(PASSAGE FOR REVIEW)
All bonus materials enhance the book through the same visual and illustrative style of the book
After reading the book, you are ready to go through these more complex topics through highly visual, detailed, and in-depth guides. Because you are already familiar with our illustrative styles, reading through these advanced concepts should be a breeze!
A Visual Guide to Quantization (Extends Chapters 7 and 12)
In the book, we cover the concept of quantization and showcase how it can be used to reduce computational requirements for both training and fine-tuning.
A Visual Guide to Quantization dives deeper into the technical intricacies of the technique, building upon the foundational concepts we introduced in the book.
The guide explore various quantization methods, such as as post-training quantization and quantization-aware training. It even showcases BitNet, a method by which we can get ternary parameters (3 values!).
By extending the book's coverage, readers can quickly get up to speed with the advanced topics covered in the guide. It serves as an excellent next step in the reading material.
A Visual Guide to Mamba (An "Alternative" Chapter 3)
(End PASSAGE FOR REVIEW)
#### WHAT THE TASK REQUIRES:
Using the text about the book's bonus materials, explain in one or two sentences why reading through the advanced concepts should be a breeze after finishing the book.
(DATA SHOWN)
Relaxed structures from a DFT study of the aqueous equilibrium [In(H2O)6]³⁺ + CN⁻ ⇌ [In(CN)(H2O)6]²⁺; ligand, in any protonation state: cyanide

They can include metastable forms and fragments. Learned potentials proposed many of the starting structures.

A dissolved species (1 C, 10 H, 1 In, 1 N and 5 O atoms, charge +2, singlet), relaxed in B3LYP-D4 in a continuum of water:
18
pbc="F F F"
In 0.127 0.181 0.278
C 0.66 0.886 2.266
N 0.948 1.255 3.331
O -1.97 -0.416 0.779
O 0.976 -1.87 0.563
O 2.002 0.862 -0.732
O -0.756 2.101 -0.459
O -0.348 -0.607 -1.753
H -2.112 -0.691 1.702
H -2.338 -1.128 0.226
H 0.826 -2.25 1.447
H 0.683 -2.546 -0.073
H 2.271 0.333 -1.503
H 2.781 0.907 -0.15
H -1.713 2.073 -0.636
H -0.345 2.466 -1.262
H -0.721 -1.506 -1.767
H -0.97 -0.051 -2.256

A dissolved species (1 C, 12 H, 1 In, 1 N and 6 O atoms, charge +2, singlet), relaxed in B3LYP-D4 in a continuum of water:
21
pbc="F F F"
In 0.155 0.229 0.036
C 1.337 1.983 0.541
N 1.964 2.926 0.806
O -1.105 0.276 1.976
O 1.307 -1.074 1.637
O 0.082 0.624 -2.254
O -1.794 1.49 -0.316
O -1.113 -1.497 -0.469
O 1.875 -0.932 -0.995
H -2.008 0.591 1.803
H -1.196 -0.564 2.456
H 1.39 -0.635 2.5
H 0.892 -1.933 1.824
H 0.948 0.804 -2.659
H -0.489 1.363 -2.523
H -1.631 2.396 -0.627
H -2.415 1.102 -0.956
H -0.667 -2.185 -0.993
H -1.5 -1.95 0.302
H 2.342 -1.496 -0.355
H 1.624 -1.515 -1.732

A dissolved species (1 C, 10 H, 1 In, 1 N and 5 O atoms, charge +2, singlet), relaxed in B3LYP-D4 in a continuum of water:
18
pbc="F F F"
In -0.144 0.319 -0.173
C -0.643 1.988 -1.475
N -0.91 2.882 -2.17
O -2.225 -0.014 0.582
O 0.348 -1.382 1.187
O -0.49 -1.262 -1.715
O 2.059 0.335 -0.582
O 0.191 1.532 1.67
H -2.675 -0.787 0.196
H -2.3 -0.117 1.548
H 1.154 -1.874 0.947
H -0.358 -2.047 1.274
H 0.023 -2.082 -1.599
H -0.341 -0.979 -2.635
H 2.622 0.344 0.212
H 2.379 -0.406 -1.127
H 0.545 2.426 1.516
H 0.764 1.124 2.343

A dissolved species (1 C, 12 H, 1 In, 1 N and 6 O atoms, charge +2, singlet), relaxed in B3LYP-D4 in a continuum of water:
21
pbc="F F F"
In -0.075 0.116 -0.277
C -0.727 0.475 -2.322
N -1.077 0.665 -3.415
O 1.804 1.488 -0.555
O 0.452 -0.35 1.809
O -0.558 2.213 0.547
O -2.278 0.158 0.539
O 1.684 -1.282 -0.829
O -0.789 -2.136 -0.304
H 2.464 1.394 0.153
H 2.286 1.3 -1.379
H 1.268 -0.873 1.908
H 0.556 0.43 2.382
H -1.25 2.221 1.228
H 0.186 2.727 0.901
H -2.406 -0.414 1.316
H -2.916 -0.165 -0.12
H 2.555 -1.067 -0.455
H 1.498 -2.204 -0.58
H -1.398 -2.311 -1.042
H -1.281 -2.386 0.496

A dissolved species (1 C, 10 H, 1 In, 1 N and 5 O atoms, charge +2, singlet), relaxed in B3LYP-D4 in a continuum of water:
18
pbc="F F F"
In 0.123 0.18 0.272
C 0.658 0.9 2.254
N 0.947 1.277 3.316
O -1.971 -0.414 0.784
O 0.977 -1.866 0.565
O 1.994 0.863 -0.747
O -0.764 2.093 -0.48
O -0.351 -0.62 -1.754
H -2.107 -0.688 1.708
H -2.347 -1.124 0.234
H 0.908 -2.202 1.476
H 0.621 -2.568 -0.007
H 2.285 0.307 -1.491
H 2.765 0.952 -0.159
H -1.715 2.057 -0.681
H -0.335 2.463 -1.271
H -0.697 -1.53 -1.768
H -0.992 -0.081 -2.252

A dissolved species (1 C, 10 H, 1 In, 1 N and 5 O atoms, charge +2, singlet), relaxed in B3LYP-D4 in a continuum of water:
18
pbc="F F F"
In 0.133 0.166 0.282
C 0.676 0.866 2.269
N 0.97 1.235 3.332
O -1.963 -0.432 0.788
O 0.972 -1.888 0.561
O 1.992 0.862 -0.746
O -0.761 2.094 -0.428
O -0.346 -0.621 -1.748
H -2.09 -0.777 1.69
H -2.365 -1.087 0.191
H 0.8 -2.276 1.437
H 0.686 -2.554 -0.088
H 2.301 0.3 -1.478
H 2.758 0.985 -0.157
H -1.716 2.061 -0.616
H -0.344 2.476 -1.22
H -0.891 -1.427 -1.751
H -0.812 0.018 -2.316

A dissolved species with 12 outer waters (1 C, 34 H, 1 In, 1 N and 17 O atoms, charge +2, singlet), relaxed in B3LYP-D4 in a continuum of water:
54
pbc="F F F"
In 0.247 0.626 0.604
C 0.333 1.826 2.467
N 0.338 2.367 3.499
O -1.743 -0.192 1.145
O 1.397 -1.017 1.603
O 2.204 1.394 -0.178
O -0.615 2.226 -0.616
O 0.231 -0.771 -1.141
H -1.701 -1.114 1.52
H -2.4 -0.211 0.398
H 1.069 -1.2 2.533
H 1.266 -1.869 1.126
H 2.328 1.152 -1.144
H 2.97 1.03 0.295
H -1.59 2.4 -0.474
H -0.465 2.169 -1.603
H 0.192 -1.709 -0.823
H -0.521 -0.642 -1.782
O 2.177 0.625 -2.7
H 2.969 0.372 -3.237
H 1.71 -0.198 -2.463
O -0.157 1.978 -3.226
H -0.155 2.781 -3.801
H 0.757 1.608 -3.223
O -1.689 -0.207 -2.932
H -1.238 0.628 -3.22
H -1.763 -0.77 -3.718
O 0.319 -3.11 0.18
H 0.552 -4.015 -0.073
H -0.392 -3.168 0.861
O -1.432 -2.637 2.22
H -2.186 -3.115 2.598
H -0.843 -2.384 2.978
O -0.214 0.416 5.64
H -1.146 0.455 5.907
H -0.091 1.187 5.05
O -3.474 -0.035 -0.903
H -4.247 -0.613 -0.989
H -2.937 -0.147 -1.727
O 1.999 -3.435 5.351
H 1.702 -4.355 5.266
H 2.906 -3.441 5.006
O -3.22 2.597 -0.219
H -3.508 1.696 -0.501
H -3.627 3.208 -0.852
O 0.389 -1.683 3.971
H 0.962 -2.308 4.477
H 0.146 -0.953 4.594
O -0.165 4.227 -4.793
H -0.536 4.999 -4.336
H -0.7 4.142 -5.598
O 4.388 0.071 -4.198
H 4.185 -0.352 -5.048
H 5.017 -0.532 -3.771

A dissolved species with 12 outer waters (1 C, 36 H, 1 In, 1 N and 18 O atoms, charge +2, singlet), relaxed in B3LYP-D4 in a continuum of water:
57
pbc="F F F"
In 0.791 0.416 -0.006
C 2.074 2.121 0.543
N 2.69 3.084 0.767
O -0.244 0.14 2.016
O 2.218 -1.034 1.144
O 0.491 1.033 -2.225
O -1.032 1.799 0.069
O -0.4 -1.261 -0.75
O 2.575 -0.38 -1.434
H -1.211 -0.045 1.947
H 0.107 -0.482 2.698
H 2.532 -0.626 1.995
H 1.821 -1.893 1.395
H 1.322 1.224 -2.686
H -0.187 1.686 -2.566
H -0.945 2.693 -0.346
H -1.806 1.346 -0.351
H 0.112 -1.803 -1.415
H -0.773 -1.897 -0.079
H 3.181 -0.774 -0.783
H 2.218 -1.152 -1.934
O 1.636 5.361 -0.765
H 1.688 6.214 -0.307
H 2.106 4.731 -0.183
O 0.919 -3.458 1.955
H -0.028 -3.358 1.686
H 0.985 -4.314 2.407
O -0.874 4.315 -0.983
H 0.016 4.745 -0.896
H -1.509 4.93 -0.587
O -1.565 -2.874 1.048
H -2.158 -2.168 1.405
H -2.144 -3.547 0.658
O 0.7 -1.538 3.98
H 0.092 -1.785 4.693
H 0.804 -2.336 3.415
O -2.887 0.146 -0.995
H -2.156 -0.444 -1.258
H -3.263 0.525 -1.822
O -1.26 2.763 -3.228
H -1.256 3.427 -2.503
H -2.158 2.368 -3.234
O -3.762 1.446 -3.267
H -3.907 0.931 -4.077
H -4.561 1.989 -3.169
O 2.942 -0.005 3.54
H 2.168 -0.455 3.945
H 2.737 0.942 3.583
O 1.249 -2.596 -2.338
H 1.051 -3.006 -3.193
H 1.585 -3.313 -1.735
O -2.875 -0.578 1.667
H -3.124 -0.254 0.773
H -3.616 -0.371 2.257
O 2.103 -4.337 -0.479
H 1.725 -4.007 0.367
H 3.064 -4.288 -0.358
(End DATA SHOWN)
#### EXERCISE RESPONSE:
Reading through the advanced concepts should be a breeze because readers who have finished the book are already familiar with its illustrative styles. The bonus materials use the same visual and illustrative style as the book.